By then The Simpsons was a global phenomenon, and regardless of whether you watched the show or not, its influence was pervasive. There were the enviable “Cowabunga” t-shirts at the mall, the ubiquitous TV ads featuring Homer being Homer, and the persistent echo of “D’Oh” and “Don’t have a cow, man” on the school playground. Lots of little boys wanted to be Bart and I was no exception, repeating risqué lines from a show I didn’t really understand. Even when we would visit family in Bangladesh, I remember people asking me about that strange-looking family from Springfield. Is that what’s it’s really like there?
But of course, in the real Springfield, in its classrooms and shopping malls, football games and state fairs, we were the strange-looking ones. And in truth, I was never going to be as rebellious as Bart, or be allowed to complete that journey across the border which my parents had set out on in the 80s. Because, when it came down to it, I was already someone else in the imaginary Springfield, the imaginary America.

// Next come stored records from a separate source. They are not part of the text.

At the ML-DFT (r2SCAN) level, PdSn on InAlAs2(001) shows an interface energy of 0.8 J/m².
According to ML-DFT (r2SCAN), a neutral K vacancy defect (Vac_K) in K₃NaMo₂O₈ in C2/c (K-rich) has a formation energy of 5.6 eV.
At the ML-r2SCAN+rVV10 with HSE06 band edges level, SnO monolayer in contact with Ti₃C₂Cl₂ (remark: this method failed a lab check) shows an electron barrier of 2.5 eV.
At the ML-r2SCAN with HSE06's shift level, amorphous N48Al41P11 oxide (remark: a learned potential made the glass; this method failed a lab check) shows a predicted Tauc gap of 4.7 eV.
According to ML-DFT (r2SCAN), the Ti₂InSb₃ (100) surface in P4̄m2 has an adsorption energy of F by r2SCAN of -1.9 eV.
According to ML-hybrid DFT (HSE06), PaY(TeO₃)₂ in Pnma has a predicted band gap of 2.0 eV.
According to ML-r2SCAN+rVV10, Re(0001) on Ta2Si(101) (CuAl2 structure) (remark: this method failed a lab check) has a work of separation of 5.0 J/m².
At the ML-DFT (r2SCAN) level, a-Sr₀.₄₄Si₀.₃₅Sc₀.₁₆Ti₀.₀₅O₁.₁₉N₀.₁₉₄ (remark: a learned potential made the glass) shows a predicted gap with tail states of 3.2 eV.
According to ML-RPBE, the Ba₂AlGe₃ (021) surface in Fmmm has an adsorption energy of H by RPBE of -0.2 eV.
At the ML-r2SCAN+rVV10 with HSE06 band edges level, an Y atom occupying a Sr lattice site (Y_Sr) in orthorhombic antiperovskite Sr₃SiO (remark: further charges may be stable) shows a transition level above valence band (+1/0) of 0.7 eV.
According to ML-r2SCAN+rVV10, RaAu₂O₄ in P1̄ has a bulk modulus of 78 GPa.
At the ML-r2SCAN+rVV10 level, the Sc₃ZrS (211) surface in Pm3̄m shows a surface energy of 1.4 J/m².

{"compound": "AuZn2Bi", "space_group": "P-3m1", "system": "(0001) surface", "method": "ML-r2SCAN", "electron work function [eV]": 4.04}
{"compound": "tantalum carbide (100)/lead iodide monolayer", "method": "ML-r²SCAN+rVV10", "unrelaxed interfacial cleavage energy [J/m^2]": 0.36}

As Hari Kondabolu explains in his new documentary The Problem With Apu, my family and I had been assigned a role by white culture — the foreign, strange, Apu Nahasapeemapetilon — as people like us had been assigned many times before, and would continue to be assigned many times after. On those same playgrounds, kids would soon ask me to do the famous accent or to nod my head from side-to-side like Apu did. I would learn that in order for white people to remain in their roles — people whose bumbling inadequacy never quite moves them from the center of American life — they needed me and my family to remain in the Kwik-e-Mart.